• **Required action**: Given the material below, output exactly the lines from the line with "According to transition-state" to the line with "otherwise H-covered Si(001)-2×1", both ends included, and no other lines.

• **Source material**:
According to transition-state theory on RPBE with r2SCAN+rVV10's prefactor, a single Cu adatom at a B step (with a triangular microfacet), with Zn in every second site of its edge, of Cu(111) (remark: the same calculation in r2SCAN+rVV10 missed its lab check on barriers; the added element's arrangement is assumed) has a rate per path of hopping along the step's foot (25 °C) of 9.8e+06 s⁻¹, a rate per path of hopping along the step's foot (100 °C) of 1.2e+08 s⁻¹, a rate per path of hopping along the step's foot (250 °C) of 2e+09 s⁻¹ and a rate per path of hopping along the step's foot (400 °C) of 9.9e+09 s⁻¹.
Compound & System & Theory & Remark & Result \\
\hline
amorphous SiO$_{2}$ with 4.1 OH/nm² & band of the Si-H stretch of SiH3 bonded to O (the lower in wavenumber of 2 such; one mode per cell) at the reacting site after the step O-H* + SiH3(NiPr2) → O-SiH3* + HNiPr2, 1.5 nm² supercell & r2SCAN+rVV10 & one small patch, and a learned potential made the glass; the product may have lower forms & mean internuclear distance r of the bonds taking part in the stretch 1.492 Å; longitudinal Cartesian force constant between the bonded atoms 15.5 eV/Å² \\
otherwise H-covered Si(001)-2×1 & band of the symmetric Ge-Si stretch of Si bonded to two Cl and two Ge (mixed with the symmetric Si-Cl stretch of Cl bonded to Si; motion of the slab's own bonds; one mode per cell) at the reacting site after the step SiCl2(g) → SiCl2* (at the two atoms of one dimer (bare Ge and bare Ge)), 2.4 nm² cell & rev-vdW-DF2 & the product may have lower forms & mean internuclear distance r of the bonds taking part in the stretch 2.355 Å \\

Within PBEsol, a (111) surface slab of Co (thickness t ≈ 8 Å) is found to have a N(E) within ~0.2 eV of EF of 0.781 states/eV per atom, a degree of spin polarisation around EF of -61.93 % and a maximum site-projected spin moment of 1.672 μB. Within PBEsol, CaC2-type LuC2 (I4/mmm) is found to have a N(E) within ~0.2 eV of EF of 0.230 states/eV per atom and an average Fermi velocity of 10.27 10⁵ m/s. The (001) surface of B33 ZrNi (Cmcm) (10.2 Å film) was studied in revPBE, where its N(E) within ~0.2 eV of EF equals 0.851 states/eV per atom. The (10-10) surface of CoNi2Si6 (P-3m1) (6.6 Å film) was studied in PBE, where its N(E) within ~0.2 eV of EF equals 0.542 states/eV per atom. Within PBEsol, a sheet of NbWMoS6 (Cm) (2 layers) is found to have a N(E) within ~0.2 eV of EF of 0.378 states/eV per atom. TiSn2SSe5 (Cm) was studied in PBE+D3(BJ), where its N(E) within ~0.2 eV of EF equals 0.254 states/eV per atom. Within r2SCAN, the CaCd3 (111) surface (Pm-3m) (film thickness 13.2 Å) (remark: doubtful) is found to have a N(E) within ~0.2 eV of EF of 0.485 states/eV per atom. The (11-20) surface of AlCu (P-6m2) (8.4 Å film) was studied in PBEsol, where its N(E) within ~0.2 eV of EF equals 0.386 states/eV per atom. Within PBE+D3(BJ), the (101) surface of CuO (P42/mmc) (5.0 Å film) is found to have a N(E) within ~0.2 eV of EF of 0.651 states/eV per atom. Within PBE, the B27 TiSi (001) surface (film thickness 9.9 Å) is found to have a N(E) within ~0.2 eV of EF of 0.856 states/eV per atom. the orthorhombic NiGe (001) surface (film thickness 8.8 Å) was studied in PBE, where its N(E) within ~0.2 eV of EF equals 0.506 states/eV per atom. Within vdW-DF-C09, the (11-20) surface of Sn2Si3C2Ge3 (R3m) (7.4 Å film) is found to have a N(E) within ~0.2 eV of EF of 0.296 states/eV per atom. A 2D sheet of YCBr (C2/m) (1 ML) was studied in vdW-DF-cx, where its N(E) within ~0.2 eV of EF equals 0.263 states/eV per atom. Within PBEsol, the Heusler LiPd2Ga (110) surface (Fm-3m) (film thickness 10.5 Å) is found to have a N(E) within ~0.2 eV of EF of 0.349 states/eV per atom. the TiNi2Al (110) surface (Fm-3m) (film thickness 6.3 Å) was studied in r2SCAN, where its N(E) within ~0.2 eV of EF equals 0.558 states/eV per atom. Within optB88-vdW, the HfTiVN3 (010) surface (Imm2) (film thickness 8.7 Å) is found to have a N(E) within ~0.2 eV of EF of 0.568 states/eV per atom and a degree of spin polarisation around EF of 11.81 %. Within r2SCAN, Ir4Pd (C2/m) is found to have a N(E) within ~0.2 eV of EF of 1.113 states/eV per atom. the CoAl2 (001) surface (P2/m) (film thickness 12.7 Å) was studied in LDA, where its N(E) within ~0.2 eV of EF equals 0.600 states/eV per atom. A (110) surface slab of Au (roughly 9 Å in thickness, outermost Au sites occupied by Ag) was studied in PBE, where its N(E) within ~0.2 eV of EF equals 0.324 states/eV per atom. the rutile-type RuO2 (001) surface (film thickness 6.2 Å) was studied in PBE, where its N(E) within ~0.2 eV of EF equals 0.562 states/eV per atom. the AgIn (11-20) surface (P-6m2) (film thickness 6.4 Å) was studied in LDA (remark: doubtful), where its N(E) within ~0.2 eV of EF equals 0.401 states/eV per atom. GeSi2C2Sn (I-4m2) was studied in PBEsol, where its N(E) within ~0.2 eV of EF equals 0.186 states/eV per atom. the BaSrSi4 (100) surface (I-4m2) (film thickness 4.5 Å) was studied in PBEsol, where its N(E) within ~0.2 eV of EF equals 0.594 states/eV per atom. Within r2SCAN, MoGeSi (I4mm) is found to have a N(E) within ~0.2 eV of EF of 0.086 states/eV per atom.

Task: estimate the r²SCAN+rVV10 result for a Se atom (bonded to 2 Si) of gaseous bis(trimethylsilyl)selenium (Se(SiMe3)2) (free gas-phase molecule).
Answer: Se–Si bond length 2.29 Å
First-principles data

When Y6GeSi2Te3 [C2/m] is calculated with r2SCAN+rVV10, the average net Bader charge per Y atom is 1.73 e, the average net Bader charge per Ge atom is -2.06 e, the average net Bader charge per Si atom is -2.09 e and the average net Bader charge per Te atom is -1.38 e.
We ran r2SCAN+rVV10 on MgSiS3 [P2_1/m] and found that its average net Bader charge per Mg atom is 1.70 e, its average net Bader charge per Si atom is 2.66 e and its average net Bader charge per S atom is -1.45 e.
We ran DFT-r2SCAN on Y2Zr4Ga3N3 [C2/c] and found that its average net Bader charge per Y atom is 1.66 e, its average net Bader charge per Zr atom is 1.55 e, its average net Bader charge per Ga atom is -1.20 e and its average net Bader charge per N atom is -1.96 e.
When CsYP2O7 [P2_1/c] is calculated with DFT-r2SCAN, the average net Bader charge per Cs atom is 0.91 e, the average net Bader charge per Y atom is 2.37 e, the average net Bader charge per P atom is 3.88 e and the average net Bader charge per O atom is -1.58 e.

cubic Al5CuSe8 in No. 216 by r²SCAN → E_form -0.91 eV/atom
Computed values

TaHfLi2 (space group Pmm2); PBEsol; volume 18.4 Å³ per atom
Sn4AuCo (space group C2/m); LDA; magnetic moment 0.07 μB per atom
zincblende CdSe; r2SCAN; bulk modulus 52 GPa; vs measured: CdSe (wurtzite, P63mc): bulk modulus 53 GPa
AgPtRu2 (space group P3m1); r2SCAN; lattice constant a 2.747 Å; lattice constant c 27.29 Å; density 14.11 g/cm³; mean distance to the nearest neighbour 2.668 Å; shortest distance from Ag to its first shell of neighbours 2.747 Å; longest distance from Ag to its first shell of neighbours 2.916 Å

* * *

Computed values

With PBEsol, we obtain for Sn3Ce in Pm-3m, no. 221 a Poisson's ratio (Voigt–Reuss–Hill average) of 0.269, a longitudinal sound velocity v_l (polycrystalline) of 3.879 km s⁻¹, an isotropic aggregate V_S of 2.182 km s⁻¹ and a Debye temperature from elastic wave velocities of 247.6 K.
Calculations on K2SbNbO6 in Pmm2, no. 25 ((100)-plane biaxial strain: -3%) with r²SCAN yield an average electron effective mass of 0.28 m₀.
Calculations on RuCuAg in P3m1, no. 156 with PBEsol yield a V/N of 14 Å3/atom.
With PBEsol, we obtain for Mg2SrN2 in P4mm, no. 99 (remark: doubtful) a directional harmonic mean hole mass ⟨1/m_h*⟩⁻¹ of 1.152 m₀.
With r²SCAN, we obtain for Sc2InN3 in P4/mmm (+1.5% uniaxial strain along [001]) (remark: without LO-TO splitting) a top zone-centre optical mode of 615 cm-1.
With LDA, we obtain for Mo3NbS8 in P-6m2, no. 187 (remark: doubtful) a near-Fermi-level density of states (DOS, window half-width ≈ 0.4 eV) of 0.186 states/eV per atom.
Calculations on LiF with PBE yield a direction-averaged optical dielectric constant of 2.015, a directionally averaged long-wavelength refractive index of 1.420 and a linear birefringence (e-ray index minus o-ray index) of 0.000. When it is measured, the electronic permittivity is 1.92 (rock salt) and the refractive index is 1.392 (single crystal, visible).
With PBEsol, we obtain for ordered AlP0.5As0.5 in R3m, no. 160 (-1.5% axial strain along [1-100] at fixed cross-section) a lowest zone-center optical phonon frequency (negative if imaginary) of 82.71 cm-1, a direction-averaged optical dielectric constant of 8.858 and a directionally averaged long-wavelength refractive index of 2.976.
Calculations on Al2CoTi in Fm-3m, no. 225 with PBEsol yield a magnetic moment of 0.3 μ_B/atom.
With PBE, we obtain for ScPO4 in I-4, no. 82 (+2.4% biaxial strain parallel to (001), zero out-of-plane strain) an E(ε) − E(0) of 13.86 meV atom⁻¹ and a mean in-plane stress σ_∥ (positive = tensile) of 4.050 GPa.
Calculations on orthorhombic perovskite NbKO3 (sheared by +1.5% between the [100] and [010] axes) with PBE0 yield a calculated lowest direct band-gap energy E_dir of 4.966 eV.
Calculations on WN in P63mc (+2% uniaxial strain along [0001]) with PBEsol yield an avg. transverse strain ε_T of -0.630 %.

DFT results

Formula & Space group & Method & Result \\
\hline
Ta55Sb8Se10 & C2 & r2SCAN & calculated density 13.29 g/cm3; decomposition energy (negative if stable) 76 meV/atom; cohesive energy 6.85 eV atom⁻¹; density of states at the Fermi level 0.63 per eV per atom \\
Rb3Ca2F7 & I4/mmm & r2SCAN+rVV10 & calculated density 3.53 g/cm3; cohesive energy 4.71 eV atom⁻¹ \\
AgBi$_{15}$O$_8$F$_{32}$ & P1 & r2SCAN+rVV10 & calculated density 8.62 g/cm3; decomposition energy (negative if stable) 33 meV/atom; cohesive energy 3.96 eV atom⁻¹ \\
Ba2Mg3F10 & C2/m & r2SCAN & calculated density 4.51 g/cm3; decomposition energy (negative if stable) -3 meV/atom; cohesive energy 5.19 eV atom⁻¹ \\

• **Task output**:
According to transition-state theory on RPBE with r2SCAN+rVV10's prefactor, a single Cu adatom at a B step (with a triangular microfacet), with Zn in every second site of its edge, of Cu(111) (remark: the same calculation in r2SCAN+rVV10 missed its lab check on barriers; the added element's arrangement is assumed) has a rate per path of hopping along the step's foot (25 °C) of 9.8e+06 s⁻¹, a rate per path of hopping along the step's foot (100 °C) of 1.2e+08 s⁻¹, a rate per path of hopping along the step's foot (250 °C) of 2e+09 s⁻¹ and a rate per path of hopping along the step's foot (400 °C) of 9.9e+09 s⁻¹.
Compound & System & Theory & Remark & Result \\
\hline
amorphous SiO$_{2}$ with 4.1 OH/nm² & band of the Si-H stretch of SiH3 bonded to O (the lower in wavenumber of 2 such; one mode per cell) at the reacting site after the step O-H* + SiH3(NiPr2) → O-SiH3* + HNiPr2, 1.5 nm² supercell & r2SCAN+rVV10 & one small patch, and a learned potential made the glass; the product may have lower forms & mean internuclear distance r of the bonds taking part in the stretch 1.492 Å; longitudinal Cartesian force constant between the bonded atoms 15.5 eV/Å² \\
otherwise H-covered Si(001)-2×1 & band of the symmetric Ge-Si stretch of Si bonded to two Cl and two Ge (mixed with the symmetric Si-Cl stretch of Cl bonded to Si; motion of the slab's own bonds; one mode per cell) at the reacting site after the step SiCl2(g) → SiCl2* (at the two atoms of one dimer (bare Ge and bare Ge)), 2.4 nm² cell & rev-vdW-DF2 & the product may have lower forms & mean internuclear distance r of the bonds taking part in the stretch 2.355 Å \\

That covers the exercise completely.